Baku, Azerbaijan, Nov. 14
By Rufiz Hafizoglu – Trend:
Turkey’s transition from parliamentary to presidential form of government means the beginning of a new era for the country’s political parties.
I think we will see this epoch in 2019 when parliamentary, municipal and presidential elections will be held in Turkey at the same time.
Although much time left before these elections, there is already pre-election activity in Turkey.
The ruling Justice and Development Party has started to carry out domestic reforms to get rid of the old personnel in the middle of this year.
It is still difficult to draw any conclusions about the results of the reforms in the ruling party, but the appointment of some not very prominent individuals to the posts may lead to a number of problems during the municipal and parliamentary elections in 2019.
Today there are 6 main political parties in the Turkish political arena, namely, Justice and Development Party, the Nationalist Movement Party, the Republican People’s Party, the Democratic People’s Party, the Great Unity Party and, of course, the Good party (İyi Parti).
The current political situation in Turkey testifies that before the elections scheduled for 2019, political parties can create coalitions that will actually divide parties into left-wing and right-wing parties.

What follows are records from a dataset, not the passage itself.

Simulation summary

formula & space group & system & theory & mean outward NN displacement Δr around the defect [Å] & max. displacement of host atoms [Å] \\
\hline
In2Ga2SSe3 & P3m1 & neutral Se vacancy (site 2 of 3), 32-atom cell & PBE+D3(BJ) & -0.124 & 0.368 \\
LiMnO$_{2}$ & #13 & neutral $\mathrm{Li_{Mn}}$, supercell of 32 atoms & PBE & 0.056 & 0.331 \\
Zr$_{3}$O & #167 & neutral $\mathrm{V_{O}}$, supercell of 32 atoms & PBE & 0.008 & 0.048 \\
HfZrTi2N2 & Cmmm & neutral Zr vacancy, 24-atom cell & r2SCAN & 0.033 & 0.093 \\
GeSi$_{2}$N$_{4}$ & #6 & neutral $\mathrm{V_{N}}$ (site 3 of 8), supercell of 28 atoms & PBE & -0.073 & 0.157 \\
Ga$_{2}$SbAs & #115 & neutral $\mathrm{V_{Ga}}$ (next to 4 As), supercell of 24 atoms & LDA & -0.203 & 0.243 \\
Cd$_{3}$ZnS$_{3}$Se & #46 & neutral $\mathrm{S_{Se}}$, supercell of 32 atoms & PBEsol & -0.082 & 0.091 \\
SiO$_{2}$ & #1 & neutral $\mathrm{V_{O}}$ (site 1 of 8), supercell of 24 atoms & PBEsol & -0.158 & 0.291 \\
zinc-blende CdO & - & neutral $\mathrm{V_{O}}$, supercell of 32 atoms & PBE & -0.208 & 0.208 \\
RbKH2 & R-3m & neutral Rb vacancy, 28-atom cell & PBE & 0.242 & 0.242 \\
VZn$_{3}$ & #221 & neutral $\mathrm{Vac_{V}}$, supercell of 32 atoms & PBEsol & -0.044 & 0.044 \\
MoNbTe$_{4}$ & #187 & neutral $\mathrm{V_{Nb}}$, supercell of 24 atoms & rev-vdW-DF2 & 0.004 & 0.063 \\
AlSb & F-43m & neutral Sb vacancy, 54-atom cell & PBEsol & -0.293 & 0.293 \\
Li$_{3}$Pb & #225 & neutral $\mathrm{V_{Pb}}$, supercell of 32 atoms & PBEsol & 0.029 & 0.208 \\
Cu$_{3}$In$_{2}$AlO$_{6}$ & #164 & neutral $\mathrm{V_{Al}}$, supercell of 48 atoms & PBEsol & 0.252 & 0.262 \\
Cu$_{2}$Mn$_{2}$AsSb & #99 & neutral $\mathrm{V_{As}}$, supercell of 24 atoms & PBEsol & -0.266 & 1.980 \\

Leader of Nationalist Movement Party Devlet Bahceli said today that until 2019 the party will render support to the Justice and Development Party in response to the hidden political convergence between Democratic People’s Party and Republican People’s Party.
Moreover, Turkish President Recep Tayyip Erdogan held a meeting with leader of the Great Unity Party Mustafa Destici and it is not ruled out that the sides discussed the pre-election situation in the country.

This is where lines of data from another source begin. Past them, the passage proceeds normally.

Computed values

PBEsol on HSE06 geometries run on wurtzite gallium nitride, Ti_{i} center, charge +1, spin 3/2, about C3v symmetry, nucleus: Ga with 4 N at 1.95 to 1.96 Å, 3.8 Å from the atom with the most spin, mean of 3 alike (remark: the ground state is unsure; the isotropic part lacks core polarization) finished: isotropic ⁶⁹Ga hyperfine coupling a = 28.8 MHz, axial ⁶⁹Ga hyperfine coupling b (A∥ = a + 2b) = 0.63 MHz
{"compound": "Fe2Co", "space_group": "Fd-3m", "method": "PBEsol+SOC", "net magnetic moment [μB per atom]": 1.77}
{"compound": "Co1 Ga2 Se4", "space_group": "No. 121", "system": "+0.75% biaxial strain in the (001) plane", "method": "TASK", "net magnetic moment [μB per atom]": 0.00}
{"compound": "ScRhNi2", "space_group": "P4/mmm", "system": "on the lattice of ScRhPt2", "method": "MS-B86bl", "net magnetic moment [μB per atom]": 0.31}
{"compound": "magnetite (iron(II,III) oxide)", "system": "at 15 GPa", "method": "PBEsol", "remark": "doubtful: the run may have ended in a false, metastable or unconverged electronic or spin state", "net magnetic moment [μB per atom]": 0.86, "lab value": "Fe3O4 (Fd-3m) at ambient pressure: saturation moment per atom 0.586 μB (approximate)"}
{"compound": "Hf2 Mn6 Ta3 Zr1", "space_group": "No. 65", "method": "PBEsol+SOC", "net magnetic moment [μB per atom]": 0.11}
{"compound": "Co1 Cu1 Ni1 Ta1", "space_group": "No. 47", "system": "on the lattice of TaRuNiCu", "method": "PBEsol", "net magnetic moment [μB per atom]": 0.00}
{"compound": "Fe3 N2", "space_group": "No. 139", "system": "+1.5% uniaxial strain along [100], other dimensions held", "method": "rev-vdW-DF2", "remark": "not the ground state", "net magnetic moment [μB per atom]": 0.00}
{"compound": "Fe5 S4", "space_group": "No. 87", "method": "r2SCAN", "net magnetic moment [μB per atom]": 1.80}
{"compound": "Mg5 Ti3", "space_group": "No. 47", "method": "AM05", "net magnetic moment [μB per atom]": 0.19}
{"compound": "Ba1 Mn1 O6 W1", "space_group": "No. 149", "method": "PBEsol+U", "net magnetic moment [μB per atom]": 0.33}
{"compound": "Cu2MnZrSe4", "space_group": "Fmm2", "method": "PBEsol+U", "net magnetic moment [μB per atom]": 0.00}
{"compound": "Ag1 Gd1 O1", "space_group": "No. 129", "method": "HISS", "net magnetic moment [μB per atom]": 2.34}
{"compound": "Fe1 In1 Rh2", "space_group": "No. 166", "method": "HSE06", "remark": "not the ground state", "net magnetic moment [μB per atom]": 0.00}
{"compound": "Cl3 F1 Rb2 V1", "space_group": "No. 71", "system": "+2.4% uniaxial strain along [001]", "method": "mBEEF", "remark": "not the ground state", "net magnetic moment [μB per atom]": 0.43}
{"compound": "chromium disulfide", "space_group": "No. 205", "method": "r2SCAN", "net magnetic moment [μB per atom]": 0.68}
{"compound": "Heusler Co₂FeSn", "space_group": "No. 225", "method": "WC", "net magnetic moment [μB per atom]": 1.37, "lab value": "Co2FeSn (Fm-3m): saturation moment per atom 1.295 μB (film, 5 K, magnetometry)"}
{"compound": "Cr1 Ru1 Ta1 Zr1", "space_group": "No. 99", "system": "on the lattice of TaNbCrRu", "method": "BEEF-vdW", "net magnetic moment [μB per atom]": 0.13}
{"compound": "Ni4Au", "space_group": "C2/m", "method": "PBEsol+SOC", "net magnetic moment [μB per atom]": 0.48}
{"compound": "Ag1 Ba1 Cu1 S4 V1", "space_group": "No. 5", "method": "WC", "net magnetic moment [μB per atom]": 0.13}
{"compound": "Ga1 Mn1", "space_group": "No. 221", "method": "PBEsol", "net magnetic moment [μB per atom]": 0.90}
{"compound": "DyAg3Ga2", "space_group": "P6/mmm", "system": "on the lattice of DyCu3Ga2", "method": "HSE06", "net magnetic moment [μB per atom]": 0.77}
{"compound": "Ir2 O8 Ru1 V1", "space_group": "No. 71", "method": "PBEsol", "net magnetic moment [μB per atom]": 0.04}
{"compound": "Fe3Ge", "space_group": "Pm-3m", "system": "-3% uniaxial strain along [111], other dimensions held", "method": "r2SCAN+SOC", "net magnetic moment [μB per atom]": 1.92, "lab value": "unstrained Fe3Ge (cubic L1_2 (ε1), Pm-3m): saturation moment per atom 1.65 μB (0 K)"}
{"compound": "Hf1 O6 V1 W1", "space_group": "No. 149", "method": "PBEsol+SOC", "remark": "not the ground state", "net magnetic moment [μB per atom]": 0.32}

In general, despite some disagreements, Justice and Development Party, Nationalist Movement Party and Great Unity Party share the right-wing parties’ political views.
As for left-wing Democratic People’s Party and center-left Republican People’s Party, the lack of strong politics in these parties forces them to work together, especially before the elections.
At first glance, İyi Parti, which was founded upon right-wing political views, will be in the most difficult situation. But perhaps, İyi Parti will work together with Republican People’s Party and Democratic People’s Party.
It is not ruled out that the “consolidation” of right-wing and left-wing parties in Turkey can lead to a system similar to the US party system in the future, where two political parties dominate.